When Christian Peacemaking Requires the Ultimate Sacrifice | Sojourners

When Christian Peacemaking Requires the Ultimate Sacrifice

Grief is a part of peacemaking.
Michael J Sharp, a U.N. peacemaker who was killed in March 2017, is shown visiting a camp for displaced people in the Democratic Republic of the Congo. Photo by Jana Asenbrennerova.

MICHAEL J. SHARP was a close friend of mine. In the Democratic Republic of the Congo (DRC), he was a Mennonite witness, scholar, and peacemaker. Over the course of five years, first as a Mennonite Central Committee volunteer and then through the United Nations, Sharp cultivated relationships of trust amid dreadful violence. His work in the DRC included demobilizing armed groups, investigating human rights abuses, and reporting to the U.N. Security Council on “creating the conditions for peace” in the Great Lakes region of Africa.

On March 12, Sharp and colleague Zaida Catalan were killed while on a U.N. fact-finding mission in Congo’s central Kasai region. Earlier, they had documented five mass graves in the region. Over the months, the number had risen to 23. The bodies of Sharp and Catalan were found on March 27. The four Congolese members of their travel team remain missing.

Eastern Mennonite University, where Sharp attended as an undergrad, has an international program for peacemakers, with graduates such as Nobel Peace Prize winner Leymah Gebowee. Many return to their home countries to face political violence, torture, and death.

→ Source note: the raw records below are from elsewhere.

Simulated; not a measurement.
{"formula": "CsAgNpSe3", "space_group": "Cmcm", "property": "magnetic ground state among collinear orders", "method": {"name": "r²SCAN+rVV10", "program": "dft", "known_error": "On compounds of Ce, Yb and the actinides in our tests, it told rightly whether a magnet has a net moment or is an antiferromagnet in 29 of 41, and gave moments to 30 of 43 that have no magnetic order."}, "notes": ["The moments are spins alone, and a site's is that within a sphere whose radius is about 0.4 of its atom's shortest bond.", "A label such as Se1 counts that element's sites, in the structure's order.", "The values with spin–orbit coupling rest on a further run, with no atom moved and the spins started along c. All the others leave it out. A small change in an actinide's spin doesn't show that the coupling matters little.", "A partly filled 5f shell has several states in r²SCAN, and a calculation can end in one that is up to 0.1 eV per atom above the lowest, with another gap and another ranking of the magnetic orders.", "The moments on neptunium are the spins alone, without the orbital moment, which opposes the spin and is usually as large or larger. The real moments on neptunium, and their order, may be quite different, or they may vanish.", "r²SCAN puts the filled 5f levels of neptunium too high and the empty ones too low, so the real gap may be much wider than r²SCAN's.", "With spin–orbit coupling a gap in r²SCAN+rVV10 is usually too narrow, so it needn't be nearer the real one than the gap without."], "caution": "Some of these results are doubtful; see the notes after them.", "values": {"magnetic_order": "ferromagnetic", "kind_of_order_is_decided_in_this_method": false, "net_moment_μB_per_formula_unit": 3.0, "magnetisation_T": 0.2, "site_moments_μB": {"Ag": -0.03, "Np": 3.1, "Se1": -0.07, "Se2": -0.07}, "with_spin_orbit": {"sizes_of_spin_moments_μB": {"Np": 2.94}, "net_spin_moment_μB_per_formula_unit": 2.88}, "without_it_on_the_same_k_points": {"sizes_of_spin_moments_μB": {"Np": 3.1}, "net_spin_moment_μB_per_formula_unit": 3.0}, "list_of_orders": [{"order": "spins opposed in all of the Np–Np pairs at 4.24 Å, none at 5.42 Å and half at 8.08 Å", "energy_meV_per_magnetic_atom": -162}, {"order": "spins opposed in all of the Np–Np pairs at 4.24 Å, half at 5.42 Å and half at 8.08 Å", "energy_meV_per_magnetic_atom": -161}, {"order": "spins opposed in all of the Np–Np pairs at 4.24 Å, all at 5.42 Å and half at 8.08 Å", "energy_meV_per_magnetic_atom": -159}, {"order": "spins opposed in none of the Np–Np pairs at 4.24 Å, none at 5.42 Å and all at 8.08 Å", "energy_meV_per_magnetic_atom": -0.5}, {"order": "parallel spins", "energy_meV_per_magnetic_atom": 0}]}, "structure": {"cell": {"a": 4.237, "b": 15.598, "c": 10.841}, "sites": [["Cs", "4c", 0, 0.255, 0.25], ["Ag", "4c", 0, 0.5421, 0.25], ["Np", "4a", 0, 0, 0], ["Se", "4c", 0, 0.9409, 0.25], ["Se", "8f", 0, 0.3795, 0.5395]], "relaxed_in": "r²SCAN+rVV10", "starting_structure": "a guess, made by putting other elements into another crystal's structure, and relaxing or resizing it with learned potentials"}, "ground_state": {"method": "r²SCAN+rVV10", "program": "dft", "energy_above_hull_meV_per_atom": 0}, "notes_on_the_results": {"notes": ["By their coarse meshes of k-points, the list's energies can be several meV off.", "The magnetic order is undecided, since the states that were compared may fill their orbitals differently. The values are for the one that ends lowest. The pairs that Se bridges at over 140° are Np–Se–Np at 5.42 Å (142°).", "This is the lowest state found from nine collinear starts. The list's distances and energies, per Np, are from rougher runs with fewer k-points, on the structure relaxed from parallel spins. With the two compared states relaxed and with the full k-points, the best other state lies 8.3 meV per Np higher. The list leaves out further states, from +5.0 up. In the list, the state at −0.5 is a metal.", "The rougher runs and the final ones disagree by far more than their k-points explain, so they probably reached different fillings of the orbitals. So the differences from parallel spins in the list aren't couplings of the spins, and the order is in doubt."]}}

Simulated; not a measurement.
{"formula": "La2YPt3Ge4", "space_group": "P-4m2", "property": "orbital make-up of the electronic states", "method": {"name": "r²SCAN, with Löwdin's projections of the states", "program": "our DFT code", "known_error": "In our tests on 61 crystals, our DFT code and VASP agreed within 0.05 eV on a centre and 1 point on a share nine times in ten, but another choice of orbitals often changes a share by 10 to 60% of itself, and typically moves a centre by 0.1 eV, or by 0.3 for an early metal's d and 0.7 for a metal's p."}, "notes": ["Our DFT code projects the states on free atoms' orbitals, made orthogonal by Löwdin's method, and our own script averages over energy, so counts and shares are approximate.", "A shell's centre is the mean energy of the middle 80% of its filled states, over all its element's atoms, and its marks are the means around their 10% and 90% points. Its count includes its share of the bonds, so a formally empty shell has one too.", "Energies are from the Fermi level, and states are counted down to −12 eV, or −17 for La 5d, Y 4d, Ge 4s and Ge 4p. A shell may have gaps between its marks, so its centre is a mean and needn't be a level. Weight in a distant band can pull a mark far out, and the centre too.", "Densities of states are of both spins, and are converged to about 5%, except beside narrow peaks and in dips. Those at the Fermi level are averaged over about 0.1 eV, so beside a steep edge they take in its tail.", "The rest of the states lies in shells that aren't named, such as most elements' outer s, or in no orbital, as between the atoms. Most metals' empty p shells aren't projected on, so their neighbours' counts and shares take in part of that weight.", "The d shells of La and Y are wide enough to take in part of the neighbours' states, so their weight in the filled states and at the Fermi level can be too high.", "The f shell of La is empty in the free atom, so its count is mixed in from other states, and its weight in the filled states and at the Fermi level depends much on the projection.", "These states are calculated without spin–orbit coupling, which would split Pt 5d."], "structure": {"cell": {"a": 4.358, "c": 11.142}, "sites": [["La", "2g", 0, 0.5, 0.2706], ["Y", "1a", 0, 0, 0], ["Pt", "1b", 0.5, 0.5, 0], ["Pt", "2g", 0, 0.5, 0.6119], ["Ge", "1c", 0.5, 0.5, 0.5], ["Ge", "1d", 0, 0, 0.5], ["Ge", "2g", 0, 0.5, 0.8367]], "relaxed_in": "r²SCAN", "starting_structure": "a calculated one from the Alexandria database"}, "values": {"filled_shells": {"La 5d": {"electrons_per_atom": 2.1, "centre_eV": -2.62, "lower_mark_eV": -7.8, "upper_mark_eV": -0.5}, "La 4f": {"electrons_per_atom": 0.2, "centre_eV": -1.65, "lower_mark_eV": -5.3, "upper_mark_eV": -0.2}, "Y 4d": {"electrons_per_atom": 2.1, "centre_eV": -2.41, "lower_mark_eV": -6.8, "upper_mark_eV": -0.4}, "Pt 5d": {"electrons_per_atom": 8.9, "centre_eV": -3.74, "lower_mark_eV": -5.6, "upper_mark_eV": -1.9}, "Ge 4s": {"electrons_per_atom": 1.4, "centre_eV": -8.74, "lower_mark_eV": -10.9, "upper_mark_eV": -3.0}, "Ge 4p": {"electrons_per_atom": 2.8, "centre_eV": -3.07, "lower_mark_eV": -6.2, "upper_mark_eV": -0.6}}, "states_at_the_fermi_level_per_eV_per_atom": 0.36, "mean_states_per_eV_per_atom_in_ranges_from_the_fermi_level": {"−1.5 to 0 eV": 0.59, "−0.3 to 0 eV": 0.39, "0 to 0.3 eV": 0.35, "0 to 1.5 eV": 0.47}, "shares_at_the_fermi_level_percent": {"Ge 4p": 31, "Pt 5d": 20, "La 5d": 19, "Y 4d": 12, "Ge 4s": 6, "La 4f": 4, "the rest": 7}, "states_at_the_fermi_level_per_eV_per_atom_of_its_element": {"La 5d": 0.34, "La 4f": 0.08, "Y 4d": 0.43, "Pt 5d": 0.24, "Ge 4s": 0.057, "Ge 4p": 0.28}}, "ground_state": {"method": "r²SCAN", "program": "our DFT code", "energy_above_hull_meV_per_atom": 110, "magnetic_order": "none"}, "notes_on_the_results": {"notes": ["Within 1.5 eV of the Fermi level the density of states, per eV and atom and averaged over about 0.1 eV, is highest (0.97) at the lower end of that range. Within 1.5 eV of the Fermi level it is lowest (0.19) at +0.65 eV."]}, "run_times": {"this_property": ["Our DFT code, r²SCAN single point with density of states (10 atoms, 256 k-points, 1,350-point k-mesh for the density of states): 48 s on 16 vCPUs (Intel Xeon)."]}}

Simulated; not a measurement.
{"formula": "B3AsO6", "space_group": "C2", "property": "Raman spectrum", "method": {"name": "harmonic modes at Γ, from force constants, Born charges and Raman tensors by perturbation theory in r²SCAN, with Placzek's formula for a powder's areas at 532 nm and 300 K, off resonance", "program": "The DFT code, with our own scripts for the modes, their symmetries and their areas", "known_error": "In our tests on 40 insulators, half of 110 measured Raman lines were met within 1.4%, and nine in ten within 7%; the line of largest area was the one that is measured strongest in 8 of 10 crystals (whose spectra we took from memory), and no efficiency was set against a measured one."}, "notes": ["Strongest means of largest area. Widths aren't calculated, and a narrow line may stand taller.", "Only a few kinds of bond are examined in naming a mode's motion, so it may also stretch others.", "The remaining notes are on the crystal's structure and ground state.", "The gap in r²SCAN is typically 20 to 30% too narrow, by our tests."], "caution": "Some of these results are doubtful; see the notes after them.", "values": {"lines_allowed_by_symmetry": 27, "strongest_line_cm-1": 614, "strongest_line_percent_of_area": 25, "strongest_line_efficiency_1e-9_per_cm_per_sr": 77, "total_efficiency_1e-9_per_cm_per_sr": 310, "lines": [{"frequency_cm-1": 102, "symmetry": "B", "area_percent_of_strongest": 25, "kinetic_energy_and_motion": "As 55%, O 36%"}, {"frequency_cm-1": 126, "symmetry": "B", "area_percent_of_strongest": 9, "kinetic_energy_and_motion": "O 92%"}, {"frequency_cm-1": 208, "symmetry": "A", "area_percent_of_strongest": 25, "kinetic_energy_and_motion": "O 81%"}, {"frequency_cm-1": 223, "symmetry": "B", "area_percent_of_strongest": 6, "kinetic_energy_and_motion": "O 60%, As 33%"}, {"frequency_cm-1": 234, "symmetry": "B", "area_percent_of_strongest": 5, "kinetic_energy_and_motion": "O 87%"}, {"frequency_cm-1": 280, "symmetry": "A", "area_percent_of_strongest": 11, "kinetic_energy_and_motion": "O 87%"}, {"frequency_cm-1": 310, "symmetry": "A", "area_percent_of_strongest": 14, "kinetic_energy_and_motion": "O 60%, As 30%"}, {"frequency_cm-1": 332, "symmetry": "B", "area_percent_of_strongest": 7, "kinetic_energy_and_motion": "O 79%, B 15%"}, {"frequency_cm-1": 389, "symmetry": "A", "area_percent_of_strongest": 3, "kinetic_energy_and_motion": "O 97%"}, {"frequency_cm-1": 415, "symmetry": "A", "area_percent_of_strongest": 70, "kinetic_energy_and_motion": "O 68%, B 21%"}, {"frequency_cm-1": 504, "symmetry": "B", "area_percent_of_strongest": 28, "kinetic_energy_and_motion": "O 78%, As 16%"}, {"frequency_cm-1": 614, "symmetry": "A", "area_percent_of_strongest": 100, "kinetic_energy_and_motion": "O 84%"}, {"frequency_cm-1": 633, "symmetry": "B", "area_percent_of_strongest": 3, "kinetic_energy_and_motion": "B 77%, O 22%"}, {"frequency_cm-1": 636, "symmetry": "A", "area_percent_of_strongest": 8, "kinetic_energy_and_motion": "B 71%, O 29%"}, {"frequency_cm-1": 670, "symmetry": "B", "area_percent_of_strongest": "<1", "kinetic_energy_and_motion": "O 86%"}, {"frequency_cm-1": 708, "symmetry": "A", "area_percent_of_strongest": 12, "kinetic_energy_and_motion": "O 81%, B 16%"}, {"frequency_cm-1": 722, "symmetry": "B", "area_percent_of_strongest": 4, "kinetic_energy_and_motion": "O 54%, B 44%"}, {"frequency_cm-1": 734, "symmetry": "A", "area_percent_of_strongest": 9, "kinetic_energy_and_motion": "O 72%, B 26%"}, {"frequency_cm-1": 814, "symmetry": "B", "area_percent_of_strongest": 2, "kinetic_energy_and_motion": "B 53%, O 46%; stretches B–O"}, {"frequency_cm-1": 944, "symmetry": "A", "area_percent_of_strongest": 4, "kinetic_energy_and_motion": "B 54%, O 46%; stretches B–O"}, {"frequency_cm-1": 955, "symmetry": "B", "area_percent_of_strongest": 4, "kinetic_energy_and_motion": "O 62%, B 37%; stretches B–O"}, {"frequency_cm-1": 1088, "symmetry": "A", "area_percent_of_strongest": 2, "kinetic_energy_and_motion": "O 87%; stretches B–O"}, {"frequency_cm-1": 1125, "symmetry": "B", "area_percent_of_strongest": 3, "kinetic_energy_and_motion": "B 54%, O 46%; stretches B–O"}, {"frequency_cm-1": 1209, "symmetry": "B", "area_percent_of_strongest": 4, "kinetic_energy_and_motion": "B 71%, O 29%; stretches B–O"}, {"frequency_cm-1": 1231, "symmetry": "A", "area_percent_of_strongest": 10, "kinetic_energy_and_motion": "B 72%, O 28%; stretches B–O"}, {"frequency_cm-1": 1396, "symmetry": "B", "area_percent_of_strongest": "<1", "kinetic_energy_and_motion": "B 71%, O 29%; stretches B–O"}, {"frequency_cm-1": 1486, "symmetry": "A", "area_percent_of_strongest": 32, "kinetic_energy_and_motion": "B 67%, O 33%; stretches B–O"}], "optical_modes_by_where_symmetry_allows_them": {"Raman and infrared": "13A + 14B"}, "mean_electronic_permittivity": 3.06}, "structure": {"cell": {"a": 6.969, "b": 5.096, "c": 6.286, "beta": 105.82}, "sites": [["B", "2a", 0, 0, 0], ["B", "4c", 0.2457, 0.8395, 0.797], ["As", "2b", 0, 0.2132, 0.5], ["O", "4c", 0.0913, 0.1767, 0.1933], ["O", "4c", 0.1522, 0.8361, 0.9561], ["O", "4c", 0.1929, 0.9848, 0.6058]], "relaxed_in": "r²SCAN", "starting_structure": "a calculated one from the Alexandria database"}, "ground_state": {"method": "r²SCAN", "program": "dft", "energy_above_hull_meV_per_atom": 8, "magnetic_order": "none"}, "notes_on_the_results": {"notes": ["The line at 415 cm⁻¹ is 70% as strong as the strongest, so the calculation's error could make them change places.", "In the vibration at 614 cm⁻¹, with the largest move of an atom taken as 0.1 Å, the first-order changes of length include −0.03 to +0.05 Å for B–O (1.33 to 1.51 Å long, and changing most at 1.51) and −0.07 Å for As–O (1.77 Å long).", "For the three strongest lines, the sites with at least 15% of the kinetic energy are: O1 (37%) and O3 (33%) in the A line at 614 cm⁻¹; O1 (30%), O2 (21%) and O3 (18%) in the A line at 415 cm⁻¹; B2 (67%) and O2 (25%) in the A line at 1486 cm⁻¹. An element's sites are numbered in the structure's order.", "Polar modes are given at their transverse frequencies, with only the Raman area that is scattered within about 15 cm⁻¹ of those. Their longitudinal and oblique waves scatter at other frequencies, up to 1542 cm⁻¹, and are left out of the lines, the total and the shares.", "A separate calculation of its harmonic spectrum, by frozen waves, found no imaginary mode at its own wavevectors."]}, "run_times": {"this_property": ["r²SCAN DFPT Γ-point phonons, permittivity and Born charges with their ground state (10 atoms, 96 k-points, further k-points of its own for the field's response): 18 s on 16 vCPUs (AMD EPYC).", "r²SCAN DFPT Raman tensors and χ⁽²⁾ with their ground state (10 atoms, 48 k-points, 100-point k-mesh for the density and further k-points of its own for the field's response): 27 s on 16 vCPUs (AMD EPYC).", "Together these used 12 vCPU-minutes."]}}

How do Christian peacemakers engage the loss of friends and colleagues? We train and study as hard for peace as soldiers do for war, yet we do not have to “soldier on” when one of us falls. We do not have to appear “strong for the cause”; there is no national myth that forces us to choke back our tears. Christian Peacemaker Teams, where I serve as executive director, immediately gave me leave to grieve and gather with loved ones. My colleagues and friends sat with our devastation. We did not pretend that the world made sense or that “God has everything under control.”

Mennonites and Anabaptists center Christ’s call to be peacemakers. We recognize the physical, emotional, and spiritual risk involved. The way of peace that Jesus models is filled with turmoil, as seen in his long night weeping in Gethsemane. Giving space to our grief can provide clarity and help with the recovery process. Christ rose from that devastated moment to stay true to his mission—even extending a healing touch to his captor’s ear (Luke 22:51).

The process of grieving is also part of peacemaking. A staggering number of tragedies cross our Facebook feed every day. We become desensitized. We decontextualize. But when someone you know personally suffers and dies, all the pain of all those numbers and situations rushes in. It pounds the body: searing, graphic, unrelenting.

Part of peacemaking is to let that pain in, to be made raw and sensitized by it. By having compassion for ourselves, by asking for help, an even deeper commitment can grow. Our circle of care widens. We open our heart and mind to the reality of the many people and places whose names we don’t know, but whose lives matter just as much as the one we do know.

In Michael Sharp’s case, it is too trite to see him simply as a “martyr for peace.” He and his colleagues were searching for mass graves in the Kasai region and someone did not want them to complete that work. It is up to us to make sure his work continues.

The wider church can honor a peacemaker like Sharp by not by putting him on a pedestal. Instead of distancing ourselves from the pain, let the loss enter us. Aware of our own complexity, we can embrace the complexity of the slain peacemaker’s story. We can honor their work by learning where they served, why, and what local efforts continue. Grieving requires disrupting business as usual and examining how we have been conformed to the patterns of violence in the world. Connecting with grief, rather than “soldiering on,” will reorder our priorities once we are moving again.